Can a host send multicast traffic without joining a group?

Yes. A host can send IP packets to any multicast group address without having joined that group. The source does not need to be a member. The receiver's router will only forward the packet if there are interested receivers. The source just sends packets with the multicast destination. This is a common exam point: the source does not need to join the group.

What is the purpose of the RPF check in multicast?

The Reverse Path Forwarding (RPF) check ensures that a multicast packet is accepted only if it arrives on the interface that the router would use to send unicast packets back to the source. This prevents loops and ensures the packet is coming from the correct direction. If the packet arrives on a different interface, it is dropped. The router looks up the source IP in its unicast routing table to determine the correct incoming interface.

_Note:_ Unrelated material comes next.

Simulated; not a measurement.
{"formula": "La3AgSiS7", "space_group": "P6_3", "property": "doping limits", "method": {"name": "r²SCAN supercells of the charged native defects, at one k-point, corrected for their size, and set against HSE06's band edges", "program": "VASP 6.6.1, with our DFT code for the band edges and the permittivity, and pydefect 0.10.1 for the correction", "known_error": "Where two crystals' limits differed by 0.75 eV or more, the one with the lower value had reached the higher measured carrier density in 26 of 26 p-type pairs, mostly against three oxides, and 36 of 47 n-type ones, and in wide gaps the limits can be too hopeful by 0.7 eV or more."}, "notes": ["The limits are from vacancies of Ag, La, Si and S; the vacancy of a whole SiS₄ ion; interstitial Ag, La, Si and S; the antisites S on Ag, S on La, S on Si, Ag on S, La on S, La on Ag, Si on Ag, Si on La, Ag on La and Si on S. Net charges are in brackets, with any spin. With its electrons paired, each is taken at its usual charges, or, if it has none, at growing charges of both signs, up to one that is too great for it, and beyond 4 only as far as its ions' full charges lead. Unpaired electrons are tried where one of those states has a level for them. A listed state needn't be the defect's stable one anywhere in the gap, and at a high charge may include carriers that the host traps beside it. No molecular ion was calculated as an interstitial. The supercell has 48 atoms, and its images lie 10.5 Å apart. There, at one mean-value k-point, away from Γ, VASP relaxed 124 defect structures with PBEsol, and then, with r²SCAN, each defect's best at each charge that it held. A relaxation stops, often at its first step in the second functional, once it is predicted to gain under 4 meV more in the first or 8 meV in the second, and that gain is counted. One that runs out of steps may have up to 50 meV left. The size correction (after Kumagai and Oba) uses a static permittivity of 14.9 to 15.6 by axis.", "A limit is the Fermi level at which the first of these native defects costs nothing, and says nothing of whether a dopant dissolves or is shallow.", "The remaining notes are on the crystal's structure and ground state.", "r²SCAN puts Cu's and Ag's filled d levels too high, so such a compound's gap is typically 0.6 to 1.1 eV too narrow, and can close."], "caution": "Some of these results are doubtful; see the notes after them.", "structure": {"cell": {"a": 10.497, "c": 5.817}, "sites": [["Ag", "2a", 0, 0, 0], ["La", "6c", 0.121, 0.3596, 0.0363], ["Si", "2b", "1/3", "2/3", 0.6251], ["S", "2b", "1/3", "2/3", 0.2638], ["S", "6c", 0.0868, 0.2637, 0.5243], ["S", "6c", 0.1194, 0.5935, 0.7659]], "relaxed_in": "r²SCAN", "starting_structure": "a measured one from the Crystallography Open Database"}, "values": {"host_band_gap_eV": 2.8, "p_type_limit_above_valence_band_eV": null, "n_type_limit_below_conduction_band_eV": 0.89, "growth_for_these_limits": "the best for each doping", "are_only_lower_bounds": true}, "ground_state": {"method": "r²SCAN", "program": "our DFT code", "energy_above_hull_meV_per_atom": 0, "magnetic_order": "none"}, "notes_on_the_results": {"notes": ["Aligned by the mean electrostatic potential, HSE06's valence-band top lies 0.38 eV below r²SCAN's, and its conduction-band bottom 0.16 eV above r²SCAN's, whose gap is 2.26 eV with the supercell's settings. The chemical potentials are bounded by the crystal's competing phases, calculated in our DFT code with r²SCAN at 0 K. Any lower form of its own formula is ignored.", "p-type limit: not settled, since the whole cell rearranged around one form of interstitial Si (4+), which might pin first. The structures that did settle put it at 0.12 eV or more, counted from the valence-band top into the gap. With the Fermi level at that value, the S vacancy (2+) and Si on Ag (3+) cost nothing. This is with chemical potentials, counted from the elements at 0 K, of −0.16 eV for Ag, −6.33 eV for La, −2.76 eV for Si and −0.06 eV for S, in equilibrium with solid LaS₂ from the Materials Project and solid Ag₈SiS₆ from the Materials Project.", "In that growth, with the Fermi level at the valence-band top, the formation energies, in the order in which the donors would pin it, are −0.23 eV for the S vacancy (2+), −0.35 eV for Si on Ag (3+), 0.18 eV for Ag on S (3+), 0.21 eV for S on Ag (3+), 0.35 eV for S on Si (2+), 0.40 eV for S on Ag (2+, spin 1/2), 0.86 eV for the SiS₄ vacancy (4+), 0.28 eV for interstitial Ag (+), 0.78 eV for Si on Ag (2+, spin 1/2), 0.78 eV for La on Ag (2+), 2.24 eV for La on S (5+), 1.95 eV for interstitial Si (4+), 1.27 eV for Ag on S (2+, spin 1/2), 0.70 eV for S on Ag (+), 2.12 eV for interstitial La (3+), 3.32 eV for La on S (4+, spin 1/2), 2.71 eV for interstitial Si (3+, spin 1/2), 1.28 eV for S on Si (+, spin 1/2), 4.14 eV for La on S (3+), 1.87 eV for Ag on S (+), 3.83 eV for interstitial La (2+, spin 1/2), 2.00 eV for S on La (+), 2.16 eV for the S vacancy (+, spin 1/2), 2.23 eV for Si on La (+), 5.46 eV for La on S (2+, spin 1/2) and 7.60 eV for La on S (+, spin 1). Around the S vacancy (2+), one Si atom nearby moves 1.2 Å away from the site, and then has 4 S at 2.08 to 2.27 Å.", "n-type limit: 0.89 eV, counted from the conduction-band bottom into the gap. With the Fermi level there, the Ag vacancy (−) costs nothing. This is in the growth that favours n-type doping most, with chemical potentials, counted from the elements at 0 K, of 0.00 eV for Ag, −4.21 eV for La, 0.00 eV for Si and −1.38 eV for S, in equilibrium with elemental Ag, elemental Si and solid La₂S₃ from the Materials Project.", "In that growth, with the Fermi level at the conduction-band bottom, the formation energies, in the order in which the acceptors would pin it, are −0.89 eV for the Ag vacancy (−), −0.23 eV for the La vacancy (3−), 0.30 eV for Ag on La (2−), 0.74 eV for the Si vacancy (4−), 0.98 eV for interstitial S (2−), 2.00 eV for the Si vacancy (3−, spin 1/2), 2.25 eV for S on La (3−), 1.83 eV for the La vacancy (2−, spin 1/2), 2.05 eV for Si on S (2−), 2.93 eV for the S vacancy (2−), 2.95 eV for S on La (2−, spin 1/2), 2.09 eV for Ag on La (−, spin 1/2), 2.33 eV for interstitial S (−, spin 1/2), 2.46 eV for Ag on S (−), 2.47 eV for Si on S (−, spin 1/2), 8.14 eV for La on S (3−), 3.84 eV for S on La (−) and 7.23 eV for La on S (−). Where a defect costs more at a greater charge, by these energies it never takes that charge with the Fermi level in the gap. For S on La (5−) there is only a rough estimate from PBEsol, by which it would pin the Fermi level later. Around the Ag vacancy (−), its 3 nearest S (at first 2.45 Å away) move about 0.1 Å inwards, and its 2 nearest Ag (at first 2.91 Å away) move about 0.1 Å inwards.", "HSE06 often falls short in a gap this wide. DD-RSH-CAM, a hybrid whose exact exchange follows the crystal's screening in r²SCAN, puts the band edges 3.1 eV apart, by our DFT code and without spin–orbit coupling. With its edges in place of HSE06's, the same defects would give an n-type limit of 1.06 eV. In our tests on four oxides and nitrides, published n-type limits lay within about 0.2 eV of DD-RSH-CAM's, and three p-type ones between the two hybrids'.", "S on La (3+) and S on La (2+) are left out, since each doesn't hold that charge here, and takes electrons from the valence band or from distant atoms. Ag on S (3−), Ag on S (2−) and La on S (2−) are left out, since each doesn't hold that charge here, and gives electrons to the conduction band or to distant atoms. The S vacancy (−) is left out, since it gave no energy, so a limit may in truth lie deeper in the gap. Whether a defect holds a charge was tested only in PBEsol or r²SCAN, so a state that is left out might be held with the Fermi level between r²SCAN's band edge and HSE06's. A hole or an electron in a wide orbital that is made of a band's own states is taken to move with that band's edge from r²SCAN to HSE06. The formation energies above include that change, which is 0.38 eV for the La vacancy (2−, spin 1/2), 0.31 eV for La on S (−) and 0.63 eV for La on S (3−)."]}, "run_times": {"this_property": ["Our DFT code, r²SCAN single point (24 atoms, 36 k-points): 22 s on 4 vCPUs (AMD EPYC).", "Our DFT code, HSE06 single point with band energies (24 atoms, 36 k-points, bands at 2 k-points): 3.0 min on 32 vCPUs (AMD EPYC).", "Our DFT code, r²SCAN single point with band energies (24 atoms, 45 k-points, bands at 4 k-points): 31 s on 4 vCPUs (AMD EPYC).", "Our DFT code, r²SCAN DFPT Γ-point phonons, permittivity and Born charges with their ground state (24 atoms, 45 k-points, further k-points of its own for the field's response): 2.6 min on 16 vCPUs (AMD EPYC).", "pydefect, finite-size charge corrections, 170 runs: 2 to 4 s each on 4 vCPUs, summing to 6.4 min.", "Our DFT code, r²SCAN DFPT permittivity and Born charges with their ground state (24 atoms, 45 k-points, further k-points of its own for the field's response): 58 s on 16 vCPUs (AMD EPYC).", "Our DFT code, RPA@r²SCAN dielectric matrix at one q-point with its ground state (24 atoms, 2 k-points, 2,316 empty bands, 100 eV screening cutoff): 1.7 min on 16 vCPUs (AMD EPYC).", "Our DFT code, DD-RSH-CAM single point (24 atoms, 36 k-points): 2.3 min on 32 vCPUs (AMD EPYC).", "Our DFT code, DD-RSH-CAM's screened stand-in single point with band energies (24 atoms, 36 k-points, bands at 2 k-points): 2.3 min on 32 vCPUs (AMD EPYC).", "Its runs, timed or not, include those on the perfect crystal, and any on an element, but not those behind its hull of competing phases."]}}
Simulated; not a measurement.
{"material": "amorphous Ti₁O₁.₂₂N₀.₅₂ on 4H-SiC", "family": "amorphous insulators on GaN and silicon carbide", "design": {"channel": "4H-SiC", "host": "Ti", "guest": null, "share": 0.1, "nitrogen": 0.3}, "what": "one periodic stack of amorphous Ti₁O₁.₂₂N₀.₅₂ and 4H-SiC(0001), with two interfaces", "formula": "Ti37C120H24N22O53Si120", "method": "Quenched from the melt with the learned potential PET-MAD, and partly relaxed in r²SCAN with the channel's inner planes held. The barriers use this stack's line-up, HSE06 edges for the channel, and dielectric-dependent PBE0 edges for the vibrating glass. The channel is two mirrored halves, whose backs are capped with hydrogen and face each other across a gap.", "check_against_measurements": {"summary": "Barriers for holes were compared with 18 photoemission values from three groups, mostly of simple oxides on GaN. A change of insulator within one group's values was 0.63 eV off, against 1.03 eV for predicting no change, but among the metal oxides alone it was hardly better than predicting no change. Barriers for electrons failed the same check (1.6 eV off, no better than no change), and oxynitrides, the interface's own dipole and the other properties are unchecked.", "properties": {"barrier for holes": {"bar": "missed, with an error in a change of 0.63 eV, where 0.5 was allowed and predicting no change gives 1.03", "least_change_taken_as_resolved": "0.65 eV"}}, "failed": {"barrier for electrons": "an error in a change of 1.63 eV, against a bar of 0.50 and 1.60 for predicting no change"}}, "known_limit": "Against 12 measured cases on GaN and SiC, ten of this method's conduction edges were within about 0.8 eV, as often high as low. MgO's was about 3 eV too low, and that of an oxide of Al and Ti 1.5 eV too high. So a change in the barrier for electrons between insulators was no better than predicting none.", "caveats": ["By our own rule, a cell is partly crystallised if its cations' strongest Bragg peak is over half a perfect crystal's. Glassy ones have 0.15 to 0.4 of it, and some lie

What is the default IGMP version on Cisco routers?

The default IGMP version on Cisco IOS is IGMPv2. However, some newer IOS versions may default to IGMPv3. You can verify with `show ip igmp interface`. For the CCNA exam, assume IGMPv2 unless specified. IGMPv3 adds source-specific multicast support.

How does IGMP snooping help multicast efficiency?

IGMP snooping is a feature on Layer 2 switches that allows the switch to listen to IGMP messages between hosts and routers. The switch builds a table that maps multicast groups to specific ports. When a multicast frame arrives, the switch forwards it only to ports that have interested hosts, rather than flooding to all ports. This reduces unnecessary traffic and improves security.